(Problem to work on):
Please set down, word for word, each line from the one containing "With HSE06, we" through the final line of the records below, both included, and nothing else.

(Data):
────────────────

Experiment gives undoped HInO2 (phase not stated) a band gap of 3.7 eV. HSE06 predicts that lead on the indium site in HInO$_{2}$ (space group P2$_{1}$3) (sublattice concentration 1/8) (remark: doubtful: the moment doesn't fit the electron count, so bands are partly filled on this k-mesh) has a theoretical widest gap near the Fermi level of 1.415 eV, a theoretical gap between filled and empty levels of 0.000 eV, a net spin moment of the cell of 0.750 μB and a largest spin moment on one atom of 0.229 μB.
r2SCAN gives LaAuO (space group P4/nmm) an energy of formation of -2.4 eV/atom.
SG4 gives the LaIrSn(10-10) surface (space group P-62m) (6.4 Å thick film) (remark: doubtful: it includes the strain energy of another functional's geometry) a surface energy of 1.3 J/m2.
PET-OMAD-S (machine-learned potential) predicts that Ta$_{3}$V$_{2}$C$_{5}$ (space group C2/m) has a lowest optical phonon at the zone centre (negative if imaginary) of 98.71 cm⁻¹.
PBEsol gives the YbFe$_{4}$Ge$_{2}$(1 0 0) surface (space group P4$_{2}$/mnm) (10.6 Å thick film) a mean distance to the nearest neighbour of 2.370 Å, a distance between the film's outermost nuclei of 10.49 Å and a shortest distance between two atoms of 2.232 Å.
HSE06 predicts that the CaMg$_{5}$Cu$_{2}$(1 0 0) surface (space group Immm) (10.2 Å thick film) (remark: doubtful: it includes the strain energy of another functional's geometry) has a surface energy of 0.8 J/m2.
In the lab, bulk GaTaO4 (P2/c) shows a band gap of 4.61 eV (powder, diffuse reflectance). HSE06 predicts that the GaTaO$_{4}$(0 1 0) surface (space group Pbcn) (17.4 Å thick film) has a theoretical band gap of 4.7 eV.
r2SCAN predicts that the LaAu$_{2}$ZnAl$_{2}$(11-20) surface (space group P-3m1) (8.8 Å thick film) has a mean distance to the nearest neighbour of 2.690 Å, a distance between the film's outermost nuclei of 6.692 Å and a shortest distance between two atoms of 2.522 Å.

Simulation summary

With r2SCANh, we obtain for GaAs ([001] axis strained uniaxially by +3%) a computed direct gap E$_g$,dir of 1.248 eV. Experiment gives unstrained GaAs (zincblende, F-43m) a band gap of 1.42 eV (297 K, earlier measurement quoted from literature).
With LDA, we obtain for RhAl$_3$S$_6$ in #148 ([0001] axis strained uniaxially by +0.8%) a computed direct gap E$_g$,dir of 0.956 eV.
With TPSSh, we obtain for half-Heusler ScPtSb in #216 (-2% (110) biaxial strain) a computed direct gap E$_g$,dir of 1.338 eV.
Calculations on wurtzite CdO (wurtzite starting geometry) with r2SCAN yield a computed direct gap E$_g$,dir of 0.161 eV. As measured, CdO (Fm-3m) has a smallest direct gap of 2.3 eV (approximate).
With LDA, we obtain for AgCuCdSiTe$_4$ in #82 (+2% (110) biaxial strain) (remark: doubtful: the gap is so narrow that the bands may be crossed or inverted) a computed direct gap E$_g$,dir of 0.096 eV.
With HSE06, we obtain for Na$_3$P in #191 a computed direct gap E$_g$,dir of 0.880 eV.
With HSE06+D3, we obtain for CaMgSbI in R-3m a computed direct gap E$_g$,dir of 2.766 eV.
With SCAN+rVV10, we obtain for K$_2$CaCdBi$_2$ in #115 (cell parameters taken from K$_2$CaCdSb$_2$) a computed direct gap E$_g$,dir of 0.410 eV.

────────────────

(Solved exercise):
With HSE06, we obtain for Na$_3$P in #191 a computed direct gap E$_g$,dir of 0.880 eV.
With HSE06+D3, we obtain for CaMgSbI in R-3m a computed direct gap E$_g$,dir of 2.766 eV.
With SCAN+rVV10, we obtain for K$_2$CaCdBi$_2$ in #115 (cell parameters taken from K$_2$CaCdSb$_2$) a computed direct gap E$_g$,dir of 0.410 eV.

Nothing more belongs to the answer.